The Environment Agency continued to monitor the status of development by each automaker, and in December 1976 announced the fiscal 1978 emissions regulations, which included a nitrogen oxide (NOx) standard of 0.25 grams per kilometer.

At around this time, Toyota's research and development focusing on achieving the target of 0.25 grams of NOx began to bear fruit. Also, further improvements were made to the reduction catalysts, and a new three-way catalytic converter was developed to the stage of practical application. As a result, the technological possibilities became more apparent.

The three-way catalytic converter, which is still used today, simultaneously purifies CO, HC and NOx through a catalytic reaction. Removing these three components simultaneously requires maintaining the intake mixture ratio at the stoichiometric air-fuel ratio. As such, the oxygen sensor (O₂ sensor) that detects the concentration of oxygen in the emissions plays a key role in the practical application of the three-way catalytic converter. The sensor electrode is exposed to high-temperature emissions, and during the early development stages, the electrode suffered from extremely poor durability, experiencing separation and cracking of the element.

The Engineering Department No. 1 was put in charge of developing a practical O₂ sensor and requested that the Toyota Central Research & Development Lab perform a fundamental physical property investigation of the element materials and analyze its deterioration. The department worked with Nippondenso Co., Ltd. (now Denso Corporation) to improve the element and to design and develop a structure that could withstand thermal shock. In addition, various trait assessment methods, including one that used an actual engine and one that focused on combustion gas, were developed. During that time, Toyota adopted a policy of launching vehicles compliant with the fiscal 1978 regulations in advance, and the Engineering Department No. 1 worked together with production engineers to ensure reliability during mass production. The result was an O₂ sensor with outstanding performance and durability.

Toyota continued these development efforts that placed the company's very existence at stake and performed repeated tests. The result was the launching in June 1977 of the Crown 2000, the Mark II 2000, and the new Chaser passenger car with the three-way catalytic converter to comply with the fiscal 1978 regulations.

As a second stage addressing of fiscal 1978 emissions regulations, in August of 1977, Toyota launched sales of five vehicle series fitted with the 12T-U engine (1,588 cc, 88 hp) featuring turbulence generating pot (TGP) combustion: the Corona 1600, Corolla 1600, Sprinter 1600 and the fully redesigned Carina and Celica, which, together, represented a total of 73 models.

That September, Toyota announced a Corolla and Sprinter with fiscal 1978 regulation controls using catalytic converters. The engine used was the 4K-U (1,290 cc, 72 hp), which provided much better fuel efficiency and drivability compared to vehicles compliant with the fiscal 1976 regulations.

In this way, Toyota put three different methods-the three-way catalytic converter, TGP combustion, and reduction catalysts-into practical use and implemented a series of countermeasures suited to each model to address the fiscal 1978 regulations in pursuit of a total balance that satisfied the requirements for emissions levels, fuel efficiency, performance, and price.

+---+

## ABOUT THIS EXERCISE
According to the text on Toyota and the fiscal 1978 emissions regulations, which engine was used in the Corolla and Sprinter announced in September with controls using catalytic converters?

## SUPPLIED INFORMATION
+---+

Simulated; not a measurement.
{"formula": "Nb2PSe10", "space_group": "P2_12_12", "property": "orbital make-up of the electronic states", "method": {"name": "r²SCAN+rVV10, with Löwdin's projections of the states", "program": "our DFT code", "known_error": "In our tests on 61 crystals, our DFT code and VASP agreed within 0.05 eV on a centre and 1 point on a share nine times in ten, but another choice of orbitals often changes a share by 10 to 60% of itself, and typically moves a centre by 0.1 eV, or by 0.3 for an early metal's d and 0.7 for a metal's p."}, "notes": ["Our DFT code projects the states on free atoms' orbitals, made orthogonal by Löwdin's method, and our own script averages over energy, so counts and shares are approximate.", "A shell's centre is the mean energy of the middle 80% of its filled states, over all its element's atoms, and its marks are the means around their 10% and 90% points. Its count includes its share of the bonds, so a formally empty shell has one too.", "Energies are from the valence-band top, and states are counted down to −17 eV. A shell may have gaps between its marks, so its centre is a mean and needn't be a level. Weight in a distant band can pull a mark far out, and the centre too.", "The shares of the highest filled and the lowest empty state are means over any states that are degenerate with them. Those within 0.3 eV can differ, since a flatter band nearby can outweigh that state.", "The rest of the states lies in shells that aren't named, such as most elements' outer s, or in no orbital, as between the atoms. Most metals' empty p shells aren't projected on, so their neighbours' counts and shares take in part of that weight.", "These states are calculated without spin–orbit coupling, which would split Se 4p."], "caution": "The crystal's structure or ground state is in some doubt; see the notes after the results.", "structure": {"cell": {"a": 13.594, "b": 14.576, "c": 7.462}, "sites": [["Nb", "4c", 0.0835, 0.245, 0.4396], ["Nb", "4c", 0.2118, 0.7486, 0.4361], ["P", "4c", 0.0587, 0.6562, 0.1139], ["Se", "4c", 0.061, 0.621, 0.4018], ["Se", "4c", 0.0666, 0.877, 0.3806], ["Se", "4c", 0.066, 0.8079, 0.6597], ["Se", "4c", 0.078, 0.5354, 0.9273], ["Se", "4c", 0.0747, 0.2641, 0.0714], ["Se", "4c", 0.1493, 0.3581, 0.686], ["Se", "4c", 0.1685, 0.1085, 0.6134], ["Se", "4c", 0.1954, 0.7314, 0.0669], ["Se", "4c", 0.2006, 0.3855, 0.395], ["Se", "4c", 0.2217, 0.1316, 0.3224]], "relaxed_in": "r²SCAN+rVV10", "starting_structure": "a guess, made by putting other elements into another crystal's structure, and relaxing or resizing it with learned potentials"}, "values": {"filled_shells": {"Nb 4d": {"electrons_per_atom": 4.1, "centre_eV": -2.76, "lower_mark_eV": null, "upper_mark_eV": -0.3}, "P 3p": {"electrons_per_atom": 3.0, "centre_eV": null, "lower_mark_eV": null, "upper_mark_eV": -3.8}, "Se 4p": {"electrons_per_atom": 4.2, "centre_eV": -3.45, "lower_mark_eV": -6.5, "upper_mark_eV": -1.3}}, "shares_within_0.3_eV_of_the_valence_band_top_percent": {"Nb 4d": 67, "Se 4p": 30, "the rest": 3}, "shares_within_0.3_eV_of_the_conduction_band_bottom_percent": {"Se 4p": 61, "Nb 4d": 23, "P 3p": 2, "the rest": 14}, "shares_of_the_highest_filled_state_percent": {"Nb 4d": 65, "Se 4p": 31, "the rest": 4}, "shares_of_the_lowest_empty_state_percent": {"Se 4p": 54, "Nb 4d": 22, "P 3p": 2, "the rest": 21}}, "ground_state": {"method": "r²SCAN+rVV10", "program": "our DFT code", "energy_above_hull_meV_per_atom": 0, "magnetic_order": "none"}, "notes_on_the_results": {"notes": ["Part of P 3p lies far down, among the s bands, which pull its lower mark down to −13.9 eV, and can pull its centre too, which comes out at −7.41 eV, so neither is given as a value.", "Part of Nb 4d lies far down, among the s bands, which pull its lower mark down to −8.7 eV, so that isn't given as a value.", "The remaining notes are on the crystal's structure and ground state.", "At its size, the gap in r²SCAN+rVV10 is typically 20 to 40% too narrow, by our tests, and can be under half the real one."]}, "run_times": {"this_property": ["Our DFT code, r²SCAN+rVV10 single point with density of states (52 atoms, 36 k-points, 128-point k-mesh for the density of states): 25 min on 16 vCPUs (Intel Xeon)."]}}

+---+

## TASK SOLUTION
The 4K-U (1,290 cc, 72 hp).